On June 28, 2022, while visiting Florida, Brown robbed the McCoy Federal Credit Union in Belle Isle. Wearing a baseball cap, sunglasses, a surgical style facemask, and plastic gloves, Brown passed a note to the teller threatening that he had a gun and demanding money. He fled the bank with $4,296 in stolen cash. Surveillance cameras captured Brown as he appeared to the teller during the robbery:


A witness watched Brown flee the bank and enter a nearby gas station where he had a change of clothes staged. The witness reported this to the Belle Isle Police Department, who quickly responded and located Brown at a hotel where he was staying. Police recovered the demand note and the stolen cash from Brown’s bag. They also recovered the disguise he had discarded in the restroom of the gas station.

After Brown was arrested, he told authorities that he committed the bank robbery because he was filming a movie in Florida and had run out of money to pay for the production.

This case was investigated by the Federal Bureau of Investigation and the Belle Isle Police Department. It is being prosecuted by Assistant United States Attorney Michael P. Felicetta.

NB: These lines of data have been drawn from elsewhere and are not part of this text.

Calculated properties

formula  symmetry  system  method  result  observed
Mg₄KAs₂P  R3̄m, No. 166  -  HSE06 hybrid DFT  calculated energy gap 1.52 eV  -
Bi₂Mg₂LiCs  P4/nmm, No. 129  -  HSEsol  V/N 31.2 A^3/atom  -
CoFe2S6  P-1  -  r²SCAN+rVV10  V/N 13.6 A^3/atom  -
SnCu₃  Pm3̄m, No. 221  -  r2SCAN meta-GGA  mass density 9.15 g/cm³; E_compound − E_competing phases 74 meV per atom; cohesive energy (E_coh) 3.66 eV per atom; DOS at the Fermi level 0.27 per eV per atom  SnCu3 (orthorhombic Cu3Ti type, Pmmn): density 8.9 g/cm³
MnF₂·2H₂O  Imm2, No. 44  -  r²SCAN+rVV10  site magnetic moment (max.) 4.13 μ_B; saturation magnetic polarisation J_s 0.00 T; lowest energy among non-FM spin configurations, referenced to FM -32 meV per magnetic atom  -
Cu3Au-type Ni₃Mn  -  -  r2SCAN meta-GGA  formation enthalpy -0.20 eV per atom  -
Rh₄Mn₃Hf  R3̄m, No. 166  -  r2SCAN meta-GGA  mass density 10.59 g/cm³; cohesive energy (E_coh) 5.39 eV per atom; DOS at the Fermi level 0.295 per eV per atom  -
B2 MgSc  -  -  r2SCAN meta-GGA  bulk modulus 52 GPa  -
Mg₂Ca  P6/mmm, No. 191  nonmagnetic calculation  DFT (PBE)  mass density 1.69 g/cm³; cohesive energy (E_coh) 1.68 eV per atom; DOS at the Fermi level 0.82 per eV per atom  -
TcLi₃O₄  Cmmm, No. 65  -  r2SCAN meta-GGA  V/N 8.7 A^3/atom  -
NaNi2TeO6  Ama2  -  r²SCAN+rVV10  magnetic moment 0.00 μB per atom  -
Bi₄Au₃La₃  I4̄3d, No. 220  -  r²SCAN+rVV10  V/N 27.6 A^3/atom  -
NSe₂Br₃  Fmm2, No. 42  -  r²SCAN+D4  V/N 29.5 A^3/atom  -
aluminium oxyiodide (AlOI)  Pca2₁, No. 29  -  G0W0 with spin-orbit coupling  calculated energy gap 4.00 eV  -
MnTcAs  Pnma, No. 62  -  r2SCAN meta-GGA  magnetic moment 0.00 μB per atom  -
FeCuAc₂O₆  R3̄, No. 148  -  r2SCAN meta-GGA  V/N 12.2 A^3/atom  -
chalcopyrite copper gallium disulfide  -  -  r²SCAN+rVV10  magnetic moment 0.00 μB per atom  -
spinel magnesium manganite  I4₁/amd, No. 141  element: Mg  r²SCAN+U  energy above hull after full Mg removal 67 meV per atom  -
LaFeNi2  C2/m  -  r2SCAN meta-GGA  site magnetic moment (max.) 2.82 μ_B; saturation magnetic polarisation J_s 0.52 T; Fermi-level spin polarization magnitude 32 %; lowest energy among non-FM spin configurations, referenced to FM 40 meV per magnetic atom  -
NiCs₂Br₆  Fm3̄m, No. 225  -  HSE06 hybrid DFT  calculated energy gap 1.20 eV  -
SnTiPb₂O₆  P4mm, No. 99  -  HSE06 hybrid DFT  magnetic moment 0.00 μB per atom  -
Be₃CuNa₂P₃  Cm, No. 8  -  r²SCAN+rVV10  formation enthalpy -0.41 eV per atom  -
Tl₄CsBrF₄  Cmmm, No. 65  gap: HSE06, wavelength: 589, thickness: 500  an independent-particle absorption spectrum (r²SCAN+rVV10, shifted to HSE06's gap)  calculated offset of the absorption edge above E_g 0.05 eV; difference in optical absorption threshold between polarizations 0.40 eV; absorption coefficient at 589 nm 0.00 per μm; photovoltaic efficiency limit for an absorber thickness of 500 nm 0.6 %; RI at 589 nm 2.05; optical birefringence at 589 nm 0.054  -
nickel(II) titanate (NiTiO₃)  R3c, No. 161  -  r2SCAN meta-GGA  mass density 5.14 g/cm³; E_compound − E_competing phases -4 meV per atom; cohesive energy (E_coh) 6.04 eV per atom  NiTiO3 (hexagonal, R-3): density 5 g/cm³ (298 K)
Computed values

## 15R-silicon carbide in R3m, #160
HSE06 hybrid DFT results
calculated band gap E$_{g}$: 2.88 eV
experiment: band gap = 2.99 eV (15R, indirect)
First-principles data

Task: estimate the r2SCAN+rVV10 result for a pseudomorphic Mo overlayer on Rh(111).
Answer: lower principal misfit strain (positive if stretched) (against its own bcc (110)) -14.8 %, higher principal misfit strain (positive if stretched) (against its own bcc (110)) 4.4 % and biaxial misfit strain (positive if stretched) (against fcc (111) at the same volume per atom) -4.3 %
Q: What does PW91 give for α-diplatinum silicide (+3% (001) biaxial strain)?
A: The density of states within about 0.2 eV of the Fermi level is 0.472 states/eV per atom and the mean Fermi velocity is 5.975 10⁵ m/s.

Task: estimate the GGA-PBE result for CrB-type niobium monoboride (+1% strain applied along the [010] axis).
Answer: density of states within about 0.2 eV of the Fermi level 0.244 states/eV per atom, mean Fermi velocity 5.873 10⁵ m/s, energy relative to the unstrained cell 1.582 meV/atom and uniaxial stress, positive in tension 4.306 GPa

Task: estimate the GGA-PBE result for Al2CuRu (P4/mmm).
Answer: density of states within about 0.2 eV of the Fermi level 0.310 states/eV per atom and mean Fermi velocity 6.470 10⁵ m/s

Q: What does GGA-PBE give for AlTi2C MAX phase (P6_3/mmc) (+2% biaxial (0001) strain at constant perpendicular cell length)?
A: The density of states within about 0.2 eV of the Fermi level is 0.332 states/eV per atom.

Q: What does GGA-PBE give for Pb2CaP2 (P-3m1) (at the lattice parameters of CaCd2P2)?
A: The density of states within about 0.2 eV of the Fermi level is 0.301 states/eV per atom.

Q: What does GGA-PBE give for Ta3Ni (Pm-3m)?
A: The density of states within about 0.2 eV of the Fermi level is 1.176 states/eV per atom and the mean Fermi velocity is 3.519 10⁵ m/s.

Task: estimate the GGA-PBE result for Ca3NTl (Pm-3m).
Answer: density of states within about 0.2 eV of the Fermi level 0.653 states/eV per atom

Task: estimate the SCAN result for Ir3Zr (Pm-3m) (at the lattice parameters of TaIr3).
Answer: density of states within about 0.2 eV of the Fermi level 0.576 states/eV per atom and mean Fermi velocity 5.846 10⁵ m/s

This case is part of Project Safe Neighborhoods (PSN), a program bringing together all levels of law enforcement and the communities they serve to reduce violent crime and gun violence, and to make our neighborhoods safer for everyone. On May 26, 2021, the Department launched a violent crime reduction strategy strengthening PSN based on these core principles: fostering trust and legitimacy in our communities, supporting community-based organizations that help prevent violence from occurring in the first place, setting focused and strategic enforcement priorities, and measuring the results.